Task directions - Go through the listing below and list every line with "dimensions".

BEGIN Supplied records

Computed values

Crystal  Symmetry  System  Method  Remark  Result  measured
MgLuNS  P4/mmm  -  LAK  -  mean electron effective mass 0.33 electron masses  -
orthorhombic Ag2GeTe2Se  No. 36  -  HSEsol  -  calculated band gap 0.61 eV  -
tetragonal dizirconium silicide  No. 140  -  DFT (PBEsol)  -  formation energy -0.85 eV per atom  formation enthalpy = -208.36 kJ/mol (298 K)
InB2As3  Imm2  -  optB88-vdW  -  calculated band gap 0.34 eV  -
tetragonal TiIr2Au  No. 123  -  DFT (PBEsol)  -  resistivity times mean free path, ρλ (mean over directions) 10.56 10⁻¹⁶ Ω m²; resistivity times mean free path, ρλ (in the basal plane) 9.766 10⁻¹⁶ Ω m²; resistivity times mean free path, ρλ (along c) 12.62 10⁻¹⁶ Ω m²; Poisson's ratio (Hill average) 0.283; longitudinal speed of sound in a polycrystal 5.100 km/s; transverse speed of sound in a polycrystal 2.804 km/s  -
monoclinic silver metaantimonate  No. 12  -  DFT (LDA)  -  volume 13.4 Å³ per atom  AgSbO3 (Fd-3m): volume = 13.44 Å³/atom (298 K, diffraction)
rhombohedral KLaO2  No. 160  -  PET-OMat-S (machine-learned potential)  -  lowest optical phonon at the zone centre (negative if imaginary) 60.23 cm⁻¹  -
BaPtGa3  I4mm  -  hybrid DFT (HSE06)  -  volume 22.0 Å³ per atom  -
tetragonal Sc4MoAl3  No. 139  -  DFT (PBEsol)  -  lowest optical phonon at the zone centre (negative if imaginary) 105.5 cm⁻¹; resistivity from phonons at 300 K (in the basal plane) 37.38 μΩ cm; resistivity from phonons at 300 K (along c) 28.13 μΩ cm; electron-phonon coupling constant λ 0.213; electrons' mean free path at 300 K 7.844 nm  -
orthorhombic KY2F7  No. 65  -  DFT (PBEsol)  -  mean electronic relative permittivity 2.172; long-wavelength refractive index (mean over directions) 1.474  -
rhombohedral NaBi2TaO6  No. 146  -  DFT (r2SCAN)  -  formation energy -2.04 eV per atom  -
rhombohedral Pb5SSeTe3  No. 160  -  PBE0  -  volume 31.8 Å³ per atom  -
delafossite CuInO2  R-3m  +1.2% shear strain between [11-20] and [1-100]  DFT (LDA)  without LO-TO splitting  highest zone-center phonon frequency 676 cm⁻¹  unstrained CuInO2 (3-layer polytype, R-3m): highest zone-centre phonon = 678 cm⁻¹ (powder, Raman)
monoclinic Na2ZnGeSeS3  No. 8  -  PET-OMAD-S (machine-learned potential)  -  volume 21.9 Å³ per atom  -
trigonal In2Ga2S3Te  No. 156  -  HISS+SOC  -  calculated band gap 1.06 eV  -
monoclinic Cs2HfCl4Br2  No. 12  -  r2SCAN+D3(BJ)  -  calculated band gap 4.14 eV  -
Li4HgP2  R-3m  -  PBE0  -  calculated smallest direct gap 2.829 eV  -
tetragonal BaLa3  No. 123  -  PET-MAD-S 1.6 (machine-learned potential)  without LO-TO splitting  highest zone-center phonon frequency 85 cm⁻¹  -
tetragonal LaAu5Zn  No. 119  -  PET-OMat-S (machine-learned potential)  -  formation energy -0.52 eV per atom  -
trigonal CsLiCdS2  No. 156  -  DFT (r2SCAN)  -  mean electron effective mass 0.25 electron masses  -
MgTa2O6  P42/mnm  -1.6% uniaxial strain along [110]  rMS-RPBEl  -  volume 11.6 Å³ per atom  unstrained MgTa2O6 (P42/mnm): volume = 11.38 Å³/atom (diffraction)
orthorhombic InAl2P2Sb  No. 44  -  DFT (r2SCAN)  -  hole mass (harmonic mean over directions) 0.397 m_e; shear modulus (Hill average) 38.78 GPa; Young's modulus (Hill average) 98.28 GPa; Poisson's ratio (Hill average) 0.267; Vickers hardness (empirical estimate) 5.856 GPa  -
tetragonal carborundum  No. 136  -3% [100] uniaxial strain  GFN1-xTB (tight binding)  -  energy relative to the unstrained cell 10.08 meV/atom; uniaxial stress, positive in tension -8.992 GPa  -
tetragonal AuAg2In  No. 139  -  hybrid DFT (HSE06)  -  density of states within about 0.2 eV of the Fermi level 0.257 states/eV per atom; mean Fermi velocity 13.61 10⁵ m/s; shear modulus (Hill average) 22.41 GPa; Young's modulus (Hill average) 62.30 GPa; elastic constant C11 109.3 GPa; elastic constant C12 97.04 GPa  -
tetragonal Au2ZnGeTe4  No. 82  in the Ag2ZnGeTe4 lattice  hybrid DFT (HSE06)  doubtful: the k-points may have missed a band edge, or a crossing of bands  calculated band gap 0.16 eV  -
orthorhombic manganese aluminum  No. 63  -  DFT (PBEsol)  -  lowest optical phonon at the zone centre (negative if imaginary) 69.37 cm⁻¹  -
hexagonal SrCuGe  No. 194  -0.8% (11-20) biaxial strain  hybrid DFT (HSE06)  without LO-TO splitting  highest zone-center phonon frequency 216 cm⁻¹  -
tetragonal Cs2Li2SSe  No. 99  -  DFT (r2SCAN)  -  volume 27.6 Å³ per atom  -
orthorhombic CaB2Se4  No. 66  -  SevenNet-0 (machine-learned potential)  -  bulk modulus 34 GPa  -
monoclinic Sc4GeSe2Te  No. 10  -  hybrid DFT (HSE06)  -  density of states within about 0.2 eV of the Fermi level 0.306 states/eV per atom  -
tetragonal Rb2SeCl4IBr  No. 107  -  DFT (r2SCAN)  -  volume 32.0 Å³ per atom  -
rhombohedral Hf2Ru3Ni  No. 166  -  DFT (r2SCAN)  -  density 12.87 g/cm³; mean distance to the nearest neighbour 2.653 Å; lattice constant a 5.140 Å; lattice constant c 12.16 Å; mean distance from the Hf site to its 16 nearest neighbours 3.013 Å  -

END Supplied records
BEGIN Supplied records

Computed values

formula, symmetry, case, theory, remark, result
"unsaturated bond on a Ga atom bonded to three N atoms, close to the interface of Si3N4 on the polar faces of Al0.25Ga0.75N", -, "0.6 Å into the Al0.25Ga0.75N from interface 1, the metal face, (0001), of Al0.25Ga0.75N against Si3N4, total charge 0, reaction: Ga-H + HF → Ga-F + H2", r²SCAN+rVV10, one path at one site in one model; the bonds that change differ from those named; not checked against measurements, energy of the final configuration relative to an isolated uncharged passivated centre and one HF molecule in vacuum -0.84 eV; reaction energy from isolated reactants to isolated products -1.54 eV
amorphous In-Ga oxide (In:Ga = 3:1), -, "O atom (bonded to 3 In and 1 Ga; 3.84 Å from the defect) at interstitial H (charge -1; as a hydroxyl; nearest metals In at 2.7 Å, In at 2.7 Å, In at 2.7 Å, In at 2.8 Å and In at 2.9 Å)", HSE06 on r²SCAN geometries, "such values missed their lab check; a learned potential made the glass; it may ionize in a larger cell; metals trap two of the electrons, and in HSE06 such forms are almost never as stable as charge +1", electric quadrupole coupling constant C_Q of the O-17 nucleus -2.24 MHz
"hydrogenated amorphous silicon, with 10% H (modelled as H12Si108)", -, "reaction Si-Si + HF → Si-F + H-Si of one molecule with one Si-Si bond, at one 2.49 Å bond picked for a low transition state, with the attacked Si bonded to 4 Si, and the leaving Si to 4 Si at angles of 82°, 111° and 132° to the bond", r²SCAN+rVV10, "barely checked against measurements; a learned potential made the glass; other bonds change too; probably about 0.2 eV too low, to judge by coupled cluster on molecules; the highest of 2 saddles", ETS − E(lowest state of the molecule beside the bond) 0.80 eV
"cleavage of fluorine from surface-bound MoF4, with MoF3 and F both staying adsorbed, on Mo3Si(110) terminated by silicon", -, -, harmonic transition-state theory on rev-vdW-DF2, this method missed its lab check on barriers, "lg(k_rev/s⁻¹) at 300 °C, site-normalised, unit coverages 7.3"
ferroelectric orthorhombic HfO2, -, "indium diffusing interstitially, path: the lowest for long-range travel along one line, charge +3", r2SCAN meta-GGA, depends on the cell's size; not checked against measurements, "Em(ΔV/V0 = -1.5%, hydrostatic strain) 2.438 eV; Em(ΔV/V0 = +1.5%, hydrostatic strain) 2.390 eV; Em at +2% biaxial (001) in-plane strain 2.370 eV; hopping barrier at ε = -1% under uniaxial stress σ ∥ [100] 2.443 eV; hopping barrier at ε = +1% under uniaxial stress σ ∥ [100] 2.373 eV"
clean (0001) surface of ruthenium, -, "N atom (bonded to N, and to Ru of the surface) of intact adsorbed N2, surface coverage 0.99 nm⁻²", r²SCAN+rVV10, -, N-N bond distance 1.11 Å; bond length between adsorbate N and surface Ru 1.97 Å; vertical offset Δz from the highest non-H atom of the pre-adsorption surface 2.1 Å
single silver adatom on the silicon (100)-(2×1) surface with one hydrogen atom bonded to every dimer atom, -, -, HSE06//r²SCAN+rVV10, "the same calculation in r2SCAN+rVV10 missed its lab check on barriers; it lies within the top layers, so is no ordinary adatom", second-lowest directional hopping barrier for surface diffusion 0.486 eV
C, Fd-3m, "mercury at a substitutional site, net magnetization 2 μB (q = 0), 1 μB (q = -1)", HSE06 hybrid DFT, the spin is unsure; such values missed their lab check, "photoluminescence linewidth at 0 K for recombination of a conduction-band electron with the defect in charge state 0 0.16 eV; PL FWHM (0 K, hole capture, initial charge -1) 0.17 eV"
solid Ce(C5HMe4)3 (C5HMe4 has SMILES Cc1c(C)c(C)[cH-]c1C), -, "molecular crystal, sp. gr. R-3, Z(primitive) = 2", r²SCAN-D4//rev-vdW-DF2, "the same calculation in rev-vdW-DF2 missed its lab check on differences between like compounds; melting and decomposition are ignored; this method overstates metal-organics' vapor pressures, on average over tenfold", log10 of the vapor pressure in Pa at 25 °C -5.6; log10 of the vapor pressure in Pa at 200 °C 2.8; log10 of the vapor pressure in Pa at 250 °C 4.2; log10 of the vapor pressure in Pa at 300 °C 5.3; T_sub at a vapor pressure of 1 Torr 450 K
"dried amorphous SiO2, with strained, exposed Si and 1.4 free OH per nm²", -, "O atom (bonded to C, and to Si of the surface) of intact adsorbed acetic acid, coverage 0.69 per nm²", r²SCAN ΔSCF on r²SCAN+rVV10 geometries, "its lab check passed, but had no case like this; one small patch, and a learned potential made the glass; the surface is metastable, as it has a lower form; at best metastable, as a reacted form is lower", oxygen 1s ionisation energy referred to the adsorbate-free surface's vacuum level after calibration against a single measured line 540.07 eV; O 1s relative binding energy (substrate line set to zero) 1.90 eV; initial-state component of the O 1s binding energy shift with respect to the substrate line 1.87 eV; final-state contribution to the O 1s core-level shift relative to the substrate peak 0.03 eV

END Supplied records
BEGIN Supplied records

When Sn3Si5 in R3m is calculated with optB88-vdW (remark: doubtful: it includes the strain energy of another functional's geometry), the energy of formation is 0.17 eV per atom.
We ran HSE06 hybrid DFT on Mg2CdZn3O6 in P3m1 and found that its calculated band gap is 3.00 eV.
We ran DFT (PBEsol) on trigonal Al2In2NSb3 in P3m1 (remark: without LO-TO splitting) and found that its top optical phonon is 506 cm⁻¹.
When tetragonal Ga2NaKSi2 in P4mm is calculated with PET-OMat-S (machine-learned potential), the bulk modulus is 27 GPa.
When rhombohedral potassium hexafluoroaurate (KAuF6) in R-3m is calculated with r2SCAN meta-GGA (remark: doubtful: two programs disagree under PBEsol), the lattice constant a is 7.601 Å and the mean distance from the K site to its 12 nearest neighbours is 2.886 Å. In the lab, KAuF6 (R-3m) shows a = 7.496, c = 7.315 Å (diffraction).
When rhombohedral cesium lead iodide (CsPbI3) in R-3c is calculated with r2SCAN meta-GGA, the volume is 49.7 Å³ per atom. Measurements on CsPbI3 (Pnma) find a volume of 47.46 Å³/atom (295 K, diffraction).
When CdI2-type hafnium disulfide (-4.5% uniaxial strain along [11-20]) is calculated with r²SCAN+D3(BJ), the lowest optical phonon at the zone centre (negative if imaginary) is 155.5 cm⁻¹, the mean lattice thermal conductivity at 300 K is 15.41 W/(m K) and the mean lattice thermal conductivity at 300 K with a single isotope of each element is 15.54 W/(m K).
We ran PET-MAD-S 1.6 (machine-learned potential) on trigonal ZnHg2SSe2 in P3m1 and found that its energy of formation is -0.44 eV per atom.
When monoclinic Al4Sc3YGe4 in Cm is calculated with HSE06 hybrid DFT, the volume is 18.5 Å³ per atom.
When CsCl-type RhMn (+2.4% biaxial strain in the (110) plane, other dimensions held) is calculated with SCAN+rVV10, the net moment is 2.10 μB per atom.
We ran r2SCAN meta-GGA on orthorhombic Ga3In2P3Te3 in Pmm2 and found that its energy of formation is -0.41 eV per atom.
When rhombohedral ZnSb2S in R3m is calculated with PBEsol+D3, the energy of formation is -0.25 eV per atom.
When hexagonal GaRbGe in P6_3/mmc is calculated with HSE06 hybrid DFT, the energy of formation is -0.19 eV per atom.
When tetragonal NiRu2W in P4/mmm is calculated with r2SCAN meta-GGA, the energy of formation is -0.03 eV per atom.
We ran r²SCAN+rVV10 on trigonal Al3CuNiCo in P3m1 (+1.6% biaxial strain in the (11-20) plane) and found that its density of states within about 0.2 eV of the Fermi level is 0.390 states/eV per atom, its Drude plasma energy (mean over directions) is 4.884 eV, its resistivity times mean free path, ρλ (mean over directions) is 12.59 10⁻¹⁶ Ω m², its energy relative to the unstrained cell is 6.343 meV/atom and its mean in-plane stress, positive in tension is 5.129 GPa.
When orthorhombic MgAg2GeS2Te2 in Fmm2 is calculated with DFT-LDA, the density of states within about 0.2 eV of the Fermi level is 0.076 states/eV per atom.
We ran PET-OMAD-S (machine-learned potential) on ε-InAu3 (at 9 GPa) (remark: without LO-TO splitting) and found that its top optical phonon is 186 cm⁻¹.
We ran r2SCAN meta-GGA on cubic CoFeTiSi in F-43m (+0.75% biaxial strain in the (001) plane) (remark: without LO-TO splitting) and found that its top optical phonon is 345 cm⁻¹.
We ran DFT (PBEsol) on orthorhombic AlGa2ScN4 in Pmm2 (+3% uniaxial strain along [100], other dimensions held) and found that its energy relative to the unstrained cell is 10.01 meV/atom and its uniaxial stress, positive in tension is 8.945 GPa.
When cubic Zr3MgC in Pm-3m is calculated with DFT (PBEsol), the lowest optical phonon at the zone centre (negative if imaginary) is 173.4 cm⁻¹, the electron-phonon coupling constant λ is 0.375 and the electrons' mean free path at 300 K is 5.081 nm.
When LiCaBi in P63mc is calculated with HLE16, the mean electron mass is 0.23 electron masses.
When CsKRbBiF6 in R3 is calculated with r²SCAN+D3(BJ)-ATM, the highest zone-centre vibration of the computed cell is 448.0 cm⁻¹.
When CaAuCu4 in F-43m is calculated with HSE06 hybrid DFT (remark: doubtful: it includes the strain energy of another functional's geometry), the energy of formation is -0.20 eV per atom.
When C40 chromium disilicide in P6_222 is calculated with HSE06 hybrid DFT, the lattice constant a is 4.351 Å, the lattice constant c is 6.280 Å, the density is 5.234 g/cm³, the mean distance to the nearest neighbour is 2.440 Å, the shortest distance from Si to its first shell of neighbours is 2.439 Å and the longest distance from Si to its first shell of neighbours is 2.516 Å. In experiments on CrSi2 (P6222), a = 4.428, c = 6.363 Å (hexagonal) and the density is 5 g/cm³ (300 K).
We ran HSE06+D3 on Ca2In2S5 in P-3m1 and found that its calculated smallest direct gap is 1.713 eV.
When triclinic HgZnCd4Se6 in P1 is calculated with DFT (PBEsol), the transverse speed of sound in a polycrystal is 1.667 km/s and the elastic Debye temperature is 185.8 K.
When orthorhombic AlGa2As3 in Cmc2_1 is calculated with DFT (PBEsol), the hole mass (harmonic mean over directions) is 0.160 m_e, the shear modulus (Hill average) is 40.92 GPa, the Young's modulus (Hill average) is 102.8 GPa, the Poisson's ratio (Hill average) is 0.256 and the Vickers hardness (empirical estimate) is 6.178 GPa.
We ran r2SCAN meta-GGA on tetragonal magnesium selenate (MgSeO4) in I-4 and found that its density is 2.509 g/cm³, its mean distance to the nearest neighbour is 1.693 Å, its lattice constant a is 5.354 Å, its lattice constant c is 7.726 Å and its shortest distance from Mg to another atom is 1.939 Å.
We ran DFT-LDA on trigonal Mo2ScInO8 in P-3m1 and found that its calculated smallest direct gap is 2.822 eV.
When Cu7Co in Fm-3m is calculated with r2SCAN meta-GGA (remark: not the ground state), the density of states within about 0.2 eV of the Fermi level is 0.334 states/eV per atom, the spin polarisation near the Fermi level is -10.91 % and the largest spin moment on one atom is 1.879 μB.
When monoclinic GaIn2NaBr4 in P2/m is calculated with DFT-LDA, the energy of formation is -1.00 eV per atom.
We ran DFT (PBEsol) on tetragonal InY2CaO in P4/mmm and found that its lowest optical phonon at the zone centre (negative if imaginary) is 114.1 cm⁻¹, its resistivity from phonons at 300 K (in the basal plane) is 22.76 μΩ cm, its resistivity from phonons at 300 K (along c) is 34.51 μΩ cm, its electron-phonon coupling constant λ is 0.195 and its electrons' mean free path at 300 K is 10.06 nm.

END Supplied records

Solution to this task -
When CsCl-type RhMn (+2.4% biaxial strain in the (110) plane, other dimensions held) is calculated with SCAN+rVV10, the net moment is 2.10 μB per atom.
We ran DFT (PBEsol) on orthorhombic AlGa2ScN4 in Pmm2 (+3% uniaxial strain along [100], other dimensions held) and found that its energy relative to the unstrained cell is 10.01 meV/atom and its uniaxial stress, positive in tension is 8.945 GPa.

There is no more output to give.